Comparison of Resonance Energies of some Carbocations

Question

We were given the following carbocations and asked to compare their resonance energies.

$\ce{L-CH2+}$, where $\ce{L}$ is:

1. $\ce{NH2}$
2. $\ce{OCH3}$
3. $\ce{Ph}$
4. $\ce{F}$
5. $\ce{Cl}$
6. $\ce{NO2}$

and the order was given as:

$1 > 2 > 3 > 5 > 4 > 6$

I am clear with the other orders but I am unsure about $\ce{F}$ and $\ce{Cl}$. Why does $\ce{Cl-CH2+}$ have a higher Resonance Energy than its $\ce{F-CH2+}$ counterpart even though in resonance, $\ce{Cl}$ forms $\ce{{3p}-{2p}}\ \pi$ bonds compared to $\ce{{2p}-{2p}}$ ones in $\ce{F-CH2+}$, which are less stable due to less efficient overlapping? $\ce{F-CH2+}$ does have a higher electronegativity, but is it enough to overcome the higher stability of the $\ce{{2p}-{2p}}$ bond over the $\ce{{3p}-{2p}}$ one?

Answer 1

It is not like π bond between fluorine and carbon is very stable and that is where your line of thinking is wrong. While it is true that $\ce{{2p}-{2p}}$ π bonds are more stable in general than their $\ce{{2p}-{3p}}$ counterparts, one should not take that alone as a decisive factor.

The question is comparing the electron-donating capabilities of fluorine and chlorine, and that italicised word there alone should ring a bell. Fluorine is much more electronegative than chlorine which means that a carbon bound to fluorine has a much smaller electron density which destabilises cations much more than could be offset by the overall weak π donating capacity of fluorine.
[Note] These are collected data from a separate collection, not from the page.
DFT results

compound  space group  case  theory  remark  result
CrLi2O2  #164  -  HSE06 hybrid DFT  not the ground state  near-Fermi-level density of states (DOS, window half-width ≈ 0.2 eV) 0.071 states/eV per atom; electron spin polarization in an energy window around EF -0.06 %; maximum local spin moment 2.643 Bohr magnetons
CuO  #131  -  WC  -  near-Fermi-level density of states (DOS, window half-width ≈ 0.2 eV) 0.562 states/eV per atom; average electron speed at the Fermi level 2.929 10⁵ m/s
Cu2MgCa3  #123  biaxial ε∥ = +0.5%, (100) plane  PBEsol+D3(BJ)  -  near-Fermi-level density of states (DOS, window half-width ≈ 0.2 eV) 0.829 states/eV per atom
Cd5Au  #189  -  HSE06 hybrid DFT  -  near-Fermi-level density of states (DOS, window half-width ≈ 0.2 eV) 0.190 states/eV per atom
Y4SbP2Se  P2/m  -  BEEF-vdW  -  near-Fermi-level density of states (DOS, window half-width ≈ 0.2 eV) 0.265 states/eV per atom
ZnRh2Ta  #139  -  M11-L  -  near-Fermi-level density of states (DOS, window half-width ≈ 0.2 eV) 0.296 states/eV per atom; average electron speed at the Fermi level 6.942 10⁵ m/s
IrRuSc2  #225  -  r2SCAN meta-GGA  -  near-Fermi-level density of states (DOS, window half-width ≈ 0.2 eV) 0.427 states/eV per atom; average electron speed at the Fermi level 7.952 10⁵ m/s; G_VRH 79.24 GPa; Hill-averaged Young's modulus 205.4 GPa; single-crystal elastic constant C11 293.3 GPa; single-crystal elastic constant C12 105.4 GPa
BaCaN4  C2  -1% biaxial strain in the (001) plane  DFT (PBEsol)  -  near-Fermi-level density of states (DOS, window half-width ≈ 0.2 eV) 0.454 states/eV per atom; E_strained − E_unstrained 0.842 meV atom⁻¹; average in-plane stress (tensile positive) -0.868 GPa
YMg6Sr  #123  cell parameters taken from CaMg6Y  DFT (PBEsol)  -  near-Fermi-level density of states (DOS, window half-width ≈ 0.2 eV) 0.838 states/eV per atom
ZrSe  P-6m2  on the lattice of ZrTe  DFT (PBEsol)  -  near-Fermi-level density of states (DOS, window half-width ≈ 0.2 eV) 0.155 states/eV per atom; average electron speed at the Fermi level 2.704 10⁵ m/s
ZrTaRu2  P4/mmm  -  SCAN+rVV10  -  near-Fermi-level density of states (DOS, window half-width ≈ 0.2 eV) 0.765 states/eV per atom
Ag2Te2Se  #12  -  optB88-vdW  -  near-Fermi-level density of states (DOS, window half-width ≈ 0.2 eV) 0.609 states/eV per atom; G_VRH 6.81 GPa; Hill-averaged Young's modulus 19.56 GPa; polycrystalline Poisson's ratio ν (Hill average) 0.436; polycrystalline longitudinal sound velocity 3.008 km/s; vt (polycrystal) 1.016 km/s
Al3Fe2Mn  #123  12 GPa  HLE17  -  near-Fermi-level density of states (DOS, window half-width ≈ 0.2 eV) 1.064 states/eV per atom; electron spin polarization in an energy window around EF -55.22 %; maximum local spin moment 3.068 Bohr magnetons
Mn3Ir3CrV  #187  under uniaxial strain of +2% in the [11-20] direction, other dimensions fixed  DFT (PBEsol)  doubtful: the cells may be in different spin or electronic states, so their differences needn't come from the stated change  near-Fermi-level density of states (DOS, window half-width ≈ 0.2 eV) 1.187 states/eV per atom; E_strained − E_unstrained 3.113 meV atom⁻¹; σ_uniaxial (tensile > 0) 6.416 GPa
C54 TiSi2  Fddd  +1% biaxial strain in the (010) plane  DFT-LDA  -  near-Fermi-level density of states (DOS, window half-width ≈ 0.2 eV) 0.372 states/eV per atom; E_strained − E_unstrained 3.813 meV atom⁻¹; average in-plane stress (tensile positive) 4.514 GPa
Ni2Y2Si  #71  -  r2SCAN meta-GGA  -  near-Fermi-level density of states (DOS, window half-width ≈ 0.2 eV) 0.663 states/eV per atom; ħω_p (directional average) 3.861 eV; mean ρ0 × λ over crystal directions 13.47 10⁻¹⁶ Ω m²
SnScSr  #129  -  HSE06 hybrid DFT  -  near-Fermi-level density of states (DOS, window half-width ≈ 0.2 eV) 1.026 states/eV per atom
GeSi3C3Sn  Amm2  -  BEEF-vdW  -  near-Fermi-level density of states (DOS, window half-width ≈ 0.2 eV) 0.103 states/eV per atom
Al2Ga2N3P  #156  biaxial ε∥ = +0.8%, (0001) plane  vdW-DF2  -  near-Fermi-level density of states (DOS, window half-width ≈ 0.2 eV) 0.051 states/eV per atom; E_strained − E_unstrained 1.454 meV atom⁻¹; average in-plane stress (tensile positive) 2.157 GPa
Ga3InP2Sb2  #6  uniaxial [100] strain of -1.5%  DFT (PBEsol)  -  near-Fermi-level density of states (DOS, window half-width ≈ 0.2 eV) 0.058 states/eV per atom; E_strained − E_unstrained 2.132 meV atom⁻¹; σ_uniaxial (tensile > 0) -1.792 GPa
GaPt2Ca2  #71  -  TPSS  -  near-Fermi-level density of states (DOS, window half-width ≈ 0.2 eV) 0.426 states/eV per atom
La4N3  #221  -  LAK  -  near-Fermi-level density of states (DOS, window half-width ≈ 0.2 eV) 0.307 states/eV per atom
Nb2Hf2CN2  #44  -  HSE06 hybrid DFT  -  near-Fermi-level density of states (DOS, window half-width ≈ 0.2 eV) 0.246 states/eV per atom; G_VRH 149.4 GPa; Hill-averaged Young's modulus 375.0 GPa; polycrystalline Poisson's ratio ν (Hill average) 0.255; polycrystalline longitudinal sound velocity 6.472 km/s; vt (polycrystal) 3.709 km/s
Pd2AsTe  P-6m2  -  HSE06 hybrid DFT  -  near-Fermi-level density of states (DOS, window half-width ≈ 0.2 eV) 0.456 states/eV per atom; average electron speed at the Fermi level 6.705 10⁵ m/s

Remember that for electrophilic aromatic substitutions, halide substituents are classified as deactivating — mainly due to their $-I$ effect — and only weakly ortho/para-directing — due to the smaller $+M$ effect. This should serve to show which effect predominates and it only gets more pronounced if instead of a large aromatic system you only consider the atom directly adjacent.